Witness Statements: 

Jacqueline Burns Koven from Chainalysis emphasized the pivotal role of blockchain technology in countering ransomware during her testimony. As Head of Cyber Threat Intelligence, she outlined how the tool facilitates tracking and disrupting ransomware operations on the blockchain, aiding policymakers and law enforcement. Koven debunked the myth that cryptocurrency transactions are anonymous, noting they are public and traceable. She cited significant successes such as the FBI’s Colonial Pipeline case, where Chainalysis’ data led to substantial seizures of bitcoin. Despite the increase in ransom demands, she noted a decrease in actual payments, suggesting greater difficulty for attackers to profit. Koven advocated for enhanced support from Congress to empower federal efforts with blockchain intelligence, emphasizing a collaborative, whole-of-government approach to sustain pressure on ransomware actors. 

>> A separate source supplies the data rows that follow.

Ag2MgSnTe4 in I-42m (at 300 K) was studied in ML-r2SCAN+rVV10, where its monoisotopic lattice thermal conductivity equals 1.04 W/mK.
Within ML-r2SCAN+rVV10, AgSSrTe2Y in No. 63 (T = 300 K) is found to have a monoisotopic lattice thermal conductivity of 1.60 W/mK.
Within ML-r2SCAN, K2NpSe4Sr in No. 10 (T = 300 K) is found to have a monoisotopic lattice thermal conductivity of 2.73 W/mK.
Within ML-r2SCAN, AlCrCu2O9Ta2 in No. 8 (temperature: 300) is found to have an isotropic average of the lattice thermal conductivity tensor at room temperature without isotopic disorder (phonon Boltzmann equation, r2SCAN meta-GGA) of 3.22 W/mK.
Within ML-r2SCAN+rVV10, Gd4Ge2N4Na2Se3 in No. 62 (T = 300 K) is found to have a monoisotopic lattice thermal conductivity of 2.27 W/mK.
Zn4Te3S in I-42m (temperature: 300) was studied in ML-r2SCAN+rVV10, where its isotropic average of the lattice thermal conductivity tensor at room temperature without isotopic disorder (phonon Boltzmann equation, r2SCAN meta-GGA) equals 11.6 W/mK.
F24MgNa4Rh4Zn3 in No. 163 (T = 300 K) was studied in ML-r2SCAN, where its monoisotopic lattice thermal conductivity equals 1.73 W/mK.
SrLu2Te4 in Pnma was studied in ML-r2SCAN+rVV10, where its isotropic average of the lattice thermal conductivity tensor at room temperature without isotopic disorder (phonon Boltzmann equation, r2SCAN meta-GGA) equals 1.55 W/mK.
Ba7Cu2O2Te6 in No. 148 (T = 300 K) was studied in ML-r2SCAN+U, where its monoisotopic lattice thermal conductivity equals 0.92 W/mK.
PO2I in Pnma (at 300 K) was studied in ML-r2SCAN+rVV10, where its monoisotopic lattice thermal conductivity equals 1.98 W/mK.
Within ML-r2SCAN, BeCa5O4S4Si in No. 41 (T = 300 K) is found to have a monoisotopic lattice thermal conductivity of 1.78 W/mK.
Within ML-r2SCAN+U+rVV10, Ba3Br2Fe2O5 in No. 139 (T = 300 K) is found to have a monoisotopic lattice thermal conductivity of 3.8 W/mK.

Daniel Sergile from Palo Alto Networks discussed the evolution of ransomware into a significant operational risk across various sectors, emphasizing the increasing sophistication of extortion tactics, including AI-enhanced attacks. He identified vulnerabilities due to insufficient visibility across digital infrastructures and outdated IT systems, particularly in financial services. Sergile recommended strengthening cybersecurity through actions like enhancing incident response strategies, improving infrastructure visibility, leveraging AI, adopting zero-trust architectures, and prioritizing cloud security. He highlighted the importance of collaboration within cybersecurity forums like JCDC, the Ransomware Task Force, and FS-ISAC to enhance collective defense capabilities. Sergile’s testimony did not specifically mention cryptocurrency. 

Megan Stifel, Chief Strategy Officer at the Institute for Security and Technology highlighted the critical role of cryptocurrency in ransomware economies during her testimony. She discussed the Ransomware Task Force’s efforts, which led to a report with 48 recommendations—12 targeting financial services—stressing the need for strict regulation of the cryptocurrency sector to mitigate ransomware payments through compliance with KYC, AML, and CFT rules. Stifel emphasized that despite efforts following significant ransomware incidents substantial progress is needed, especially in the financial sector where cryptocurrency transactions facilitate these criminal activities. She proposed enhancing sector resilience, ensuring adequate resources for investigating financial abuses, and promoting cybersecurity best practices through collaboration between the government and private sectors. Stifel concluded by expressing readiness to continue addressing these urgent cybersecurity challenges. 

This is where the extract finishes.